**EXERCISE DETAILS**
Use the blog post on Bastille Day and its comments to answer these questions.
1. What was the guillotine called for a period of time after its invention?
2. Which French Republic does Christopher name as the current polity?
3. According to Christopher's last comment, how many people were killed and how many injured by the truck at the time of writing?

**DOCUMENT SEGMENT**
Happy birthday to our oldest and greatest ally.
I’ve always loved The Tennis Court Oath.
If you want to read a good book on the French Revolution, Citizens by Simon Schama is excellent.
Finally, always remember, history is full of irony.
For a period of time after its invention, the guillotine was called a louisette. However, it was later named after French physician and Freemason Dr Joseph-Ignace Guillotin who proposed on 10 October 1789 the use of a device to carry out death penalties in France, as a less painful method of execution or as capital punishment instead of the Breaking wheel to Louis XVI of France. While he did not invent the guillotine, and in fact opposed the death penalty, his name became an eponym for it.
Liberté, égalité, fraternité, copains, and feel free to use this as an open thread while we wait to hear which poor fool has decided to jump Trump on the ticket.
Christopher says
Oldest ally refers to their assistance in the War of Independence, BEFORE the birthday to which you refer. Bastille Day is no doubt significant and rightly celebrated, but it’s a bit hard I think to pin down which date should be referred to as France’s “birthday”. France has been an indentifiable nation-state pretty much since Charles Martel beat back the Muslims at Tours in the eighth century. Bastille Day can’t even claim to be a clean break from absolute monarchy to consistent democratic republic. There were the Napoleonic Empires whose leaders claimed to be royal (bunch of illegitimate upstarts IMO) and even a couple of Bourbon restorations (creating dispute over who the current Pretender is). The monarchy refused to evolve along British lines which was its undoing. The current polity is the Fifth French Republic created after WWII, during which France had been Nazi-occupied and thus creating the only arguable exception I can think of off hand to my previous statement about France being its own nation-state for centuries.
JimC says
I wonder if they decided not to wait because the choice isn’t that exciting.
Christopher says
The cable news channels are following developments surrounding a truck that plowed into a crowd of revelers, killing 30 and injuring 100 at this writing. The reporting is a bit fuzzy, but it does seem that it was a deliberate, possibly terrorist, attack.

**DATASET EXCERPT**
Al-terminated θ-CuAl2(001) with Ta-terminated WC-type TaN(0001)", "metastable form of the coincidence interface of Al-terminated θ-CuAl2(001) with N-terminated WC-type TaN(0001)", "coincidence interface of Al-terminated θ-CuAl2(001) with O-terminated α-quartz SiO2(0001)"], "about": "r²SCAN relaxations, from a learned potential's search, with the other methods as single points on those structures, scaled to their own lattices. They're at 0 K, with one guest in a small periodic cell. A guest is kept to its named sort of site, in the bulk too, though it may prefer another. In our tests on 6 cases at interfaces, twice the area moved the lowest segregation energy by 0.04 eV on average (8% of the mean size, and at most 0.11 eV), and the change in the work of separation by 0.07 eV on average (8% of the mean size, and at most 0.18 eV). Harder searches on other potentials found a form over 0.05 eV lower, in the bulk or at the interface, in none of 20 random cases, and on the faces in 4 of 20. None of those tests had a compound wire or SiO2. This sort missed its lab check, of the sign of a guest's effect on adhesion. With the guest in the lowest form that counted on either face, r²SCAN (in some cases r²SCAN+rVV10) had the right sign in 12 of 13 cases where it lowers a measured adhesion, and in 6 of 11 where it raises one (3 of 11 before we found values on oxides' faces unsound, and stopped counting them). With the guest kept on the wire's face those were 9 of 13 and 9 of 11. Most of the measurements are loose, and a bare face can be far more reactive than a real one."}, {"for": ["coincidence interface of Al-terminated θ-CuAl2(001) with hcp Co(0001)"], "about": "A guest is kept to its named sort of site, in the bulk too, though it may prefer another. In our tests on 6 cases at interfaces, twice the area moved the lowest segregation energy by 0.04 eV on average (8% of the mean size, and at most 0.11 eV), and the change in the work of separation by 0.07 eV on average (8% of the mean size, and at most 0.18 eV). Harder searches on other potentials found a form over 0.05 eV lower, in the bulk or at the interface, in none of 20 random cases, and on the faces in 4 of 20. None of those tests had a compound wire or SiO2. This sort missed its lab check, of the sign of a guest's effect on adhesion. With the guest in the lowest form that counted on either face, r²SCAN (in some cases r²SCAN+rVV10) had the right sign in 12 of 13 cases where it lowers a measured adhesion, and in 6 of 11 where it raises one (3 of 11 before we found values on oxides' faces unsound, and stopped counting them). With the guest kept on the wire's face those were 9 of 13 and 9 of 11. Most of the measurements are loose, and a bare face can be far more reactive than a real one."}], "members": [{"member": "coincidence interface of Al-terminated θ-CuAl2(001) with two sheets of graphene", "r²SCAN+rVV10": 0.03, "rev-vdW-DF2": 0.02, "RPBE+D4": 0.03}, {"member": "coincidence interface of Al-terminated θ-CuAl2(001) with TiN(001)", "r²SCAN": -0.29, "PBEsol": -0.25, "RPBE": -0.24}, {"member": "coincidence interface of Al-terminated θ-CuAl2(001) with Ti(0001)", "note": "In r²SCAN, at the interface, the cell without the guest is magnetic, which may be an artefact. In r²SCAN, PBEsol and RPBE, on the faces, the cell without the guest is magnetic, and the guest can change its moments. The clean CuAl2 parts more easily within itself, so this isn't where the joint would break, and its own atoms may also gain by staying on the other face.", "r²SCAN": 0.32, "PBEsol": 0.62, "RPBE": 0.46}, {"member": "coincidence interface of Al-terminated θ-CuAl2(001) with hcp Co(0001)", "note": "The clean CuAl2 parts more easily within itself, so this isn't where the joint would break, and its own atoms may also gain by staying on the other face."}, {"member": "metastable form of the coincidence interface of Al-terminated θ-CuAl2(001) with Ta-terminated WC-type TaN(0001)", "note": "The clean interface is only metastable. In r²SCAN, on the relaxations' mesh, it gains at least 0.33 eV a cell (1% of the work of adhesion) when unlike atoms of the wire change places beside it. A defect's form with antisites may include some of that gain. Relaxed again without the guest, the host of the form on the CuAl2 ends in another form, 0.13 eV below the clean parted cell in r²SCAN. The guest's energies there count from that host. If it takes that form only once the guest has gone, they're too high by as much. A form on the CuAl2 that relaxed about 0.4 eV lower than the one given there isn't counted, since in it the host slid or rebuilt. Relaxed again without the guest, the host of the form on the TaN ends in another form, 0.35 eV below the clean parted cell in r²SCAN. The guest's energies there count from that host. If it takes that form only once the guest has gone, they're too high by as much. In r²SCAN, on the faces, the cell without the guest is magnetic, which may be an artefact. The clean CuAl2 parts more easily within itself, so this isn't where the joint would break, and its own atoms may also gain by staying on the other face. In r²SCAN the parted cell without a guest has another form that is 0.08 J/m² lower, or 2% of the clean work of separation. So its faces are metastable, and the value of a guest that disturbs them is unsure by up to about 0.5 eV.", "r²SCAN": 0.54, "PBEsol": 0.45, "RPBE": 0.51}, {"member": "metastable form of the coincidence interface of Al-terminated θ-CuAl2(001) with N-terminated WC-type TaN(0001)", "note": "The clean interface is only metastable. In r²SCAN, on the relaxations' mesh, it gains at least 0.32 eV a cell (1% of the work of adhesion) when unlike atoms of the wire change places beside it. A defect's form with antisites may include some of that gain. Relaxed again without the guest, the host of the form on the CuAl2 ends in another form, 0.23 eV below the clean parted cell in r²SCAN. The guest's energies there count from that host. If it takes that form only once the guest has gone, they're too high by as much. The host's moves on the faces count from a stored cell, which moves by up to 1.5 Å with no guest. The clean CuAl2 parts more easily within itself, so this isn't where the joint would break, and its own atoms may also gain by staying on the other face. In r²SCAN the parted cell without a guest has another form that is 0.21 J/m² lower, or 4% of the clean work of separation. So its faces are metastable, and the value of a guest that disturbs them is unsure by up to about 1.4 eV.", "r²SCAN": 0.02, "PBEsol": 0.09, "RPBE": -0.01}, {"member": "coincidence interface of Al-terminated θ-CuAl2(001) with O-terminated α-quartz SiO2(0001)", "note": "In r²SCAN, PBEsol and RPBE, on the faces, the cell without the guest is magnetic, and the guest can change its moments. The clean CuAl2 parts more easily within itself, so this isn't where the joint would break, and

**RESPONSE TO THIS TASK**
1. It was called a louisette.
2. He names the Fifth French Republic.
3. The truck killed 30 people and injured 100.